GR L 13756; (January, 1919) (Digest)
G.R. No. L-13756; January 30, 1919
Case Title: THE GOVERNMENT OF THE PHILIPPINE ISLANDS, ET AL., petitioners, VICENTE JOCSON, ET AL., appellants, vs. THE DIRECTOR OF FORESTRY, objector-appellee.
FACTS:
In a cadastral land registration proceeding for the town of Hinigaran, Occidental Negros, appellants Vicente Jocson et al. sought to register three lots (1104, 1154, and 1158). The Director of Forestry opposed the registration. The trial court found that substantial portions of these lots were “forestry” land, declared them public lands, and refused registration of the opposed parts. The court based its decision on the testimony of a forestry ranger that the nipa plants thereon were of spontaneous growth.

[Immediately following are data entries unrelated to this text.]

With DFT-r2SCAN, we obtain for an atomically thin sheet of TaIrTe4 an E_vac − EF of 4.53 eV.
Calculations on an atomically thin sheet of AgF2 with DFT-HSE06 (remark: doubtful: this k-mesh is coarse for a metal) yield an E_vac − EF of 7.58 eV.
Calculations on a sheet of ZrSn2SSe5 (on the lattice of TiSn2SSe5) with rev-vdW-DF2 (remark: doubtful) yield an E_vac − EF of 5.86 eV.
Calculations on an atomically thin sheet of NbSe2 (+3.6% biaxial strain in its plane) with SCAN yield an E_vac − EF of 5.75 eV.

Simulation summary

crystal & symmetry & system & theory & remark & result & experimental value \\
\hline
Cd2Hg2STe3 & Pmm2 & neutral Te vacancy (site 2 of 3), 32-atom cell, from the pure elements & BEEF-vdW & doubtful: it includes the strain energy of another functional's geometry & ΔE_f 0.77 eV & - \\
ZrTa5Ru6 & P2/m & (001) surface, 6.8 Å film & GGA-PBEsol & - & E_vac − E_F 4.72 eV & - \\
Ga4AlSb5 & I-4m2 & (100) slab, 4.3 Å film & HSE & - & calculated E_g^dir 1.521 eV & Al0.2Ga0.8Sb (alloy, F-43m): band gap = 0.94 eV (300 K, cast ingot, p-type 8.6e17 to 2.8e18 cm-3, optical) \\
Zr4RhGe & I422 & (100) slab, 6.5 Å film & r²SCAN+SOC & doubtful: it includes the strain energy of another functional's geometry & γ_surf 2.04 J/m^2 & - \\
Ru3GaAl2 & Cmmm & (010) slab, 6.3 Å film & r²SCAN+SOC & - & γ_surf 2.45 J/m^2 & - \\
RuCo2Al3 & P4/mmm & - & r²SCAN-L & doubtful: it includes the strain energy of another functional's geometry & E_form -0.61 eV atom⁻¹ & - \\
Sr2In2O5 & C2/m & (100) slab, 4.8 Å film & HSE & - & γ_surf 0.56 J/m^2 & - \\
cubic SrTiO3 & - & substitutional Pd on the Ti site (PdTi), 1 in 8 & PBEsol+DMFT & - & max. long-lived d moment (PM state) 0.027 μ_B; largest instantaneous d-electron local moment 1.102 μ_B & - \\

Appellants claimed ownership through open, continuous, exclusive, and notorious possession by themselves and their predecessor, Bibiano Jocson, since a time prior to 1880. They asserted the lands were used for nipa cultivation, as rice and pasture land, and contained a fish hatchery. Appellants appealed, assigning multiple errors, primarily contending that the lands were agricultural and had been acquired by prescription.
ISSUE:
The main issue is whether mangrove swamps (“manglares”) with nipa plants are classified as timber (forest) lands or agricultural lands under the applicable laws, specifically the Act of Congress of July 1, 1902, and whether such lands can be acquired by prescription through open, continuous, and adverse possession.
RULING:
The Supreme Court reversed the judgment of the lower court. It ruled that mangrove swamps (“manglares”) are not timber lands but are classified as agricultural public lands under the Act of Congress of July 1, 1902. The Court clarified that the term “timber lands” in the Act refers to lands with trees of value, not lands covered primarily by mangroves, bushes, shrubs, or aquatic plants like nipa. Citing precedents (Montano vs. Insular Government and Mapa vs. Insular Government), the Court held that public lands which are neither timber nor mineral are necessarily agricultural. The definition of “forestry” in the Administrative Code of 1917, which included manglares, could not affect rights vested prior to its enactment. As agricultural lands, they are subject to acquisition by prescription under Act No. 926 (the Public Land Act). Section 54, paragraph 6 of Act No. 926 provides that persons in open, continuous, exclusive, and notorious possession of agricultural public lands for ten years prior to July 26, 1904, are conclusively presumed to have received a government grant. The evidence fully established that appellants and their predecessors had been in such possession since at least 1880. The Court, however, noted that possession of such swamps must be more complete and actual than for ordinary agricultural lands, a standard met in this case. The case was remanded to the lower court with instructions to enter a decree adjudicating the lots to the appellants.